I'm gonna get Petterson into my studio to work some shit out. He's very good at helping to facilitate my personal thinking process without trying to force HIS thinking process on the work or me. I really appreciate that ability of his. Bradley always wants me to use his way of thinking and honestly I just can't think like a 50 year old gay man. He forms these opinions about who we are as people from our work and our brief convorsations in the studio and thinks he knows everything about you. He really pushes this model he's built up in his head on you. He expects you to forever act that way. The problem is that the model of you he's built is usually pretty wrong and almost prejudice in a way. He doesn't seem to understand that college is a time of rapid growth and change. Every semester it's almost like I'm a different person and I need a teacher who is willing to take the time to rethink their idea of who I am.

The problem with Bradley thinking he knows everything about is that he'll interperet your work from that angle. He'll force these ideas on the work as if that's really what I was going for. When I was making the rock shaped pillows out of my old clothes, Bradley saw the work as simply being about fat and fatness. He looked at the work and thought "this is work about Cindy being FAT. She's just mad because she's FAT!" While he never said this to my face I could really tell that he was thinking it because it colored every suggestion he had for me. He wanted me to make the stones all about weight and how much I weigh. It wasn't about being fat. Those pieces were about shedding, renewing, and being comfortable with my shape. I don't think I'm fat and it really bothered me that Bradley aproached the work as if it were all about being dissatisfied with my weight. (It's funny that since then I've lost a lot of weight.)

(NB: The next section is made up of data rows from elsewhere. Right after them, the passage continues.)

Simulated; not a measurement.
{"formula": "BaTiS3", "space_group": "Cc", "property": "band gap", "method": {"name": "HSE06, without phonons or spin–orbit coupling, but for the values that name the coupling", "program": "dft", "known_error": "In our tests on 150 semiconductors to which it gave 1 to 4 eV, HSE06 missed the measured gap by 0.3 eV on average, and was up to about 1 eV too narrow in ionic ones."}, "structure": {"cell": {"a": 6.837, "b": 11.795, "c": 5.933, "beta": 97.62}, "sites": [["Ba", "4a", 0, 0.1708, 0], ["Ti", "4a", 0.0072, 0.4777, 0.7136], ["S", "4a", 0.0043, 0.324, 0.4917], ["S", "4a", 0.2522, 0.4251, 0.0352], ["S", "4a", 0.2633, 0.0747, 0.4579]], "relaxed_in": "r²SCAN", "starting_structure": "a calculated one from the Alexandria database"}, "values": {"band_gap_eV": 1.19, "gap_type": "direct", "valence_top_at": "Γ", "conduction_bottom_at": "Γ", "least_direct_gap_eV": 1.19, "band_gap_with_spin_orbit_eV": 1.19}, "measured": ["Measured on BaTiS3 (hexagonal, P63cm): band gap 0.3 eV (approximate value).", "Measured on BaTiS3 (hexagonal room-temperature phase, P63cm): band gap 0.3 eV (300 K, scanning tunnelling spectroscopy).", "Measured on BaTiS3 (quasi-1D hexagonal, P63cm): band gap 0.35 eV (polarised infrared transmission)."], "ground_state": {"method": "r²SCAN", "program": "dft", "energy_above_hull_meV_per_atom": 0, "band_gap_eV": 0.66, "magnetic_order": "none"}, "notes_on_the_results": {"notes": ["Spin–orbit coupling doesn't change the gap in r²SCAN on this structure, and so is taken not to change HSE06's."]}, "run_times": {"this_property": ["HSE06 single point with band energies (10 atoms, 80 k-points, bands at 3 k-points): 47 s on 16 vCPUs (AMD EPYC).", "r²SCAN+SOC single point with band energies (10 atoms, 80 k-points, with a search for the band edges over many further k-points): 29 s on 16 vCPUs (AMD EPYC).", "Together these used 20 vCPU-minutes.", "Of these, the runs added for a study of the band edges with spin–orbit coupling (methods run: r²SCAN+SOC) used 7.7 vCPU-minutes.", "A calculation may also rest on runs that weren't added for it."]}}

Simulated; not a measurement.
{"formula": "Sr7CaTi8O24", "space_group": "Pm-3m", "property": "Bader charges", "method": {"name": "r²SCAN, with Bader's analysis of the density", "program": "our DFT code", "known_error": "In our tests on over 100 crystals, our DFT code's and VASP's mean charges of an element differed by 0.01 e in the median, and by about 0.3 e at most, in perchlorates, where our DFT code's match a calculation with all the electrons."}, "notes": ["A Bader charge is not an oxidation state: in a salt it's usually smaller, and in an alloy it also counts how the atoms share the space.", "Our own script averages the atoms' charges, and gives any maximum of the density on a bond between two like atoms of a non-metal or metalloid to those atoms.", "The remaining notes are on the crystal's structure and ground state.", "The gap in r²SCAN is typically 20 to 30% too narrow, by our tests."], "values": {"mean_charges_e": {"Sr": 1.63, "Ca": 1.65, "Ti": 2.34, "O": -1.32}, "mean_basin_volumes_Å3": {"Sr": 15.5, "Ca": 12.4, "Ti": 6.6, "O": 12.5}}, "structure": {"cell": {"a": 7.8}, "sites": [["Sr", "1a", 0, 0, 0], ["Sr", "3c", 0, 0.5, 0.5], ["Sr", "3d", 0.5, 0, 0], ["Ca", "1b", 0.5, 0.5, 0.5], ["Ti", "8g", 0.2508, 0.2508, 0.2508], ["O", "12i", 0, 0.2508, 0.2508], ["O", "12j", 0.5, 0.2519, 0.2519]], "relaxed_in": "r²SCAN", "starting_structure": "a calculated one from the Materials Project"}, "ground_state": {"method": "r²SCAN", "program": "our DFT code", "energy_above_hull_meV_per_atom": 9, "magnetic_order": "none"}, "run_times": {"this_property": ["Our DFT code, r²SCAN single point with Bader charges (40 atoms, 5×5×5 k-mesh): 15 s on 16 vCPUs (AMD EPYC)."]}}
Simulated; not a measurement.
{"formula": "Rh2PtZn4", "space_group": "I4/mmm", "property": "Bader charges", "method": {"name": "r²SCAN, with Bader's analysis of the density", "program": "our DFT code", "known_error": "In our tests on over 100 crystals, our DFT code's and VASP's mean charges of an element differed by 0.01 e in the median, and by about 0.3 e at most, in perchlorates, where our DFT code's match a calculation with all the electrons."}, "notes": ["A Bader charge is not an oxidation state: in a salt it's usually smaller, and in an alloy it also counts how the atoms share the space.", "Our own script averages the atoms' charges, and gives any maximum of the density on a bond between two like atoms of a non-metal or metalloid to those atoms.", "Electrons between the atoms, as in an electride, count as an atom's unless the density has a maximum there.", "The values leave out spin–orbit coupling."], "structure": {"cell": {"a": 5.887, "c": 6.029}, "sites": [["Rh", "4c", 0, 0.5, 0], ["Pt", "2a", 0, 0, 0], ["Zn", "8f", 0.25, 0.25, 0.25]], "relaxed_in": "r²SCAN", "starting_structure": "a calculated one from the Alexandria database"}, "values": {"mean_charges_e": {"Rh": -0.55, "Pt": -0.86, "Zn": 0.49}, "mean_basin_volumes_Å3": {"Rh": 17.8, "Pt": 19.6, "Zn": 12.3}}, "ground_state": {"method": "r²SCAN", "program": "our DFT code", "energy_above_hull_meV_per_atom": 20, "magnetic_order": "none"}, "run_times": {"this_property": ["Our DFT code, r²SCAN single point with Bader charges (7 atoms, 864 k-points): 22 s on 4 vCPUs (AMD EPYC)."]}}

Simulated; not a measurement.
{"formula": "CaSbO3", "space_group": "R3", "property": "Bader charges", "method": {"name": "r²SCAN, with Bader's analysis of the density", "program": "our DFT code", "known_error": "In our tests on over 100 crystals, our DFT code's and VASP's mean charges of an element differed by 0.01 e in the median, and by about 0.3 e at most, in perchlorates, where our DFT code's match a calculation with all the electrons."}, "notes": ["Sites are numbered by element in the order of the structure's list, and are given only where an element's atoms differ by 0.05 e or more.", "A Bader charge is not an oxidation state: in a salt it's usually smaller, and in an alloy it also counts how the atoms share the space.", "Our own script averages the atoms' charges, and gives any maximum of the density on a bond between two like atoms of a non-metal or metalloid to those atoms.", "The values leave out spin–orbit coupling.", "The remaining notes are on the crystal's structure and ground state.", "The gap in r²SCAN is typically 20 to 30% too narrow, by our tests."], "values": {"mean_charges_e": {"Ca": 1.6, "Sb": 2.47, "O": -1.36}, "charges_of_unlike_sites_e": {"Sb1": 3.02, "Sb2": 1.93}, "mean_basin_volumes_Å3": {"Ca": 12.1, "Sb": 13.3, "O": 14.8}}, "structure": {"cell": {"a": 5.702, "c": 14.846}, "sites": [["Ca", "3a", 0, 0, 0], ["Ca", "3a", 0, 0, 0.2727], ["Sb", "3a", 0, 0, 0.4851], ["Sb", "3a", 0, 0, 0.784], ["O", "9b", 0.0703, 0.7327, 0.5519], ["O", "9b", 0.0801, 0.3774, 0.069]], "relaxed_in": "r²SCAN", "starting_structure": "a calculated one from the Open Quantum Materials Database"}, "ground_state": {"method": "r²SCAN", "program": "our DFT code", "energy_above_hull_meV_per_atom": 136, "magnetic_order": "none"}, "run_times": {"this_property": ["Our DFT code, r²SCAN single point with Bader charges (10 atoms, 320 k-points): 16 s on 4 vCPUs (AMD EPYC)."]}}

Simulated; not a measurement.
{"formula": "LaMg2PtIn", "space_group": "I4mm", "property": "electric field gradients and quadrupole couplings", "method": {"name": "r²SCAN", "program": "our DFT code", "known_error": "In our tests on 74 crystals, 83 quadrupole couplings of various elements lay typically 10% from the measured ones, and within 25% four times in five, though small ones can be far off."}, "notes": ["The gradients are for atoms at rest. Vzz is the tensor's principal value of largest size. A coupling is the size of eQVzz/h, for the isotope's tabulated quadrupole moment Q (Stone, IAEA, INDC(NDS)-0833, 2021). The gradients are calculated with harder PAW data than usual, which can change the gradients at elements other than Pt by about a tenth.", "Spin–orbit coupling is left out, which can move the gradients at and beside Pt and In. In our tests it moved some heavy elements' by next to nothing, and Bi's in Bi₂Se₃ by over half.", "The gradient at Pt is what is left of large parts that cancel. In our repeats of gradients over 0.3 × 10²¹ V/m² that passed our other checks, our DFT code's and VASP's sizes differed by over a quarter at 3 of 36 sites of Pd and 12 of 55 of Pt."], "caution": "Some of these results are doubtful; see the notes after them.", "values": {"sites": {"La": {"Vzz_1e21_V_per_m2": 9.62, "asymmetry": 0.0, "isotope": "139La", "quadrupole_coupling_size_MHz": 47.9, "highest_NQR_line_MHz": 10.3}, "Mg": {"Vzz_1e21_V_per_m2": 0.82, "asymmetry": 0.64, "isotope": "25Mg", "quadrupole_coupling_size_MHz": 3.94, "highest_NQR_line_MHz": 1.11}, "In": {"Vzz_1e21_V_per_m2": -10.2, "asymmetry": 0.0, "isotope": "115In", "quadrupole_coupling_size_MHz": 190, "highest_NQR_line_MHz": 31.7}}}, "structure": {"cell": {"a": 4.253, "c": 13.238}, "sites": [["La", "2a", 0, 0, 0], ["Mg", "4b", 0, 0.5, 0.2179], ["Pt", "2a", 0, 0, 0.5864], ["In", "2a", 0, 0, 0.3759]], "relaxed_in": "r²SCAN", "starting_structure": "a calculated one from the Open Quantum Materials Database"}, "ground_state": {"method": "r²SCAN", "program": "our DFT code", "energy_above_hull_meV_per_atom": 62, "magnetic_order": "none"}, "notes_on_the_results": {"notes": ["By Löwdin's projections, Pt's d orbitals hold 9.24 electrons, and dxy + dx²−y² − (dxz + dyz)/2 − dz² is −0.01, with z along the axis of Vzz. These counts move charge from anions to cations, so they compare only between sites with like neighbours, and to about 0.03 electron. A positive imbalance makes Vzz more positive, but uneven p orbitals, which aren't counted, often outweigh it.", "At La, Mg and In, a coarser mesh of k-points may change the gradient by up to a quarter, or by 0.04 × 10²¹ V/m² where it is small."]}, "run_times": {"this_property": ["Our DFT code, r²SCAN single point with electric field gradients, 2 runs (5 atoms, 800 eV cutoff): 61 s (1,728 k-points) and 95 s (3,200 k-points) on 4 vCPUs (AMD EPYC).", "Our DFT code, r²SCAN single point (5 atoms, 800 k-points): 18 s on 4 vCPUs (AMD EPYC).", "Together these used 12 vCPU-minutes."]}}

It was really great to have Inka and Steve come in and talk to me about my work and what they see. While I wasn't terribly fond of their work they still are intelligent people with a lot of useful things to say so their artwork isn't too important. It doesn't matter to me if I like the work or not as long as I'm learning from the person. They both had some really interesting reactions to my work and for that I'm thankful.

I'm spending my days trying to keep my feet under me. Sometimes it works and sometimes I fall on my ass.

Friday, January 2, 2009

new year, new semester, new art!

oh GOD i can't wait to get started again. i came back to sarasota with a million ideas and they just keep growing and growing. i'm going to be making a bunch of new plaques with little cindy sayings on them. i've already made one about elitist whores. the next one will probably be about my hypochondria and anxiety. i love them. the first one turned out so amazing and i think the whole idea is just crazy funny.

most of the work i'm doing/thinking about makes me laugh while i'm thinking about it, while i'm working on it and while i'm talking about it. i've never felt so in touch with my work. i've always felt that my work only exposed one small aspect of my being, but these things i'm making right now are like the essence of me. not that that makes any sense but whatever. i get it.

Friday, December 19, 2008

this girl has a mission

today is a day of travel! this next week and a half are going to be spent smoking with the fam, learning to knit with garbage and playing in the snow. oh SNOW! how i've missed you! you don't happen in florida and it makes me sad.

my christmas gift this year is an ultrasound of my abdomen to find out what's wrong with me! yay! i'm sure it could be much worse though. i could get a baseball for christmas... or a gift card to some sort of math based something. not that i don't like math... i just don't want to do it when i don't have to. unless i'm bored and my grandaddy is showing me how to find the square route of i. that's right. we do those kinds of things for FUN.

christmas brings out the crazy in families. mine is already crazy.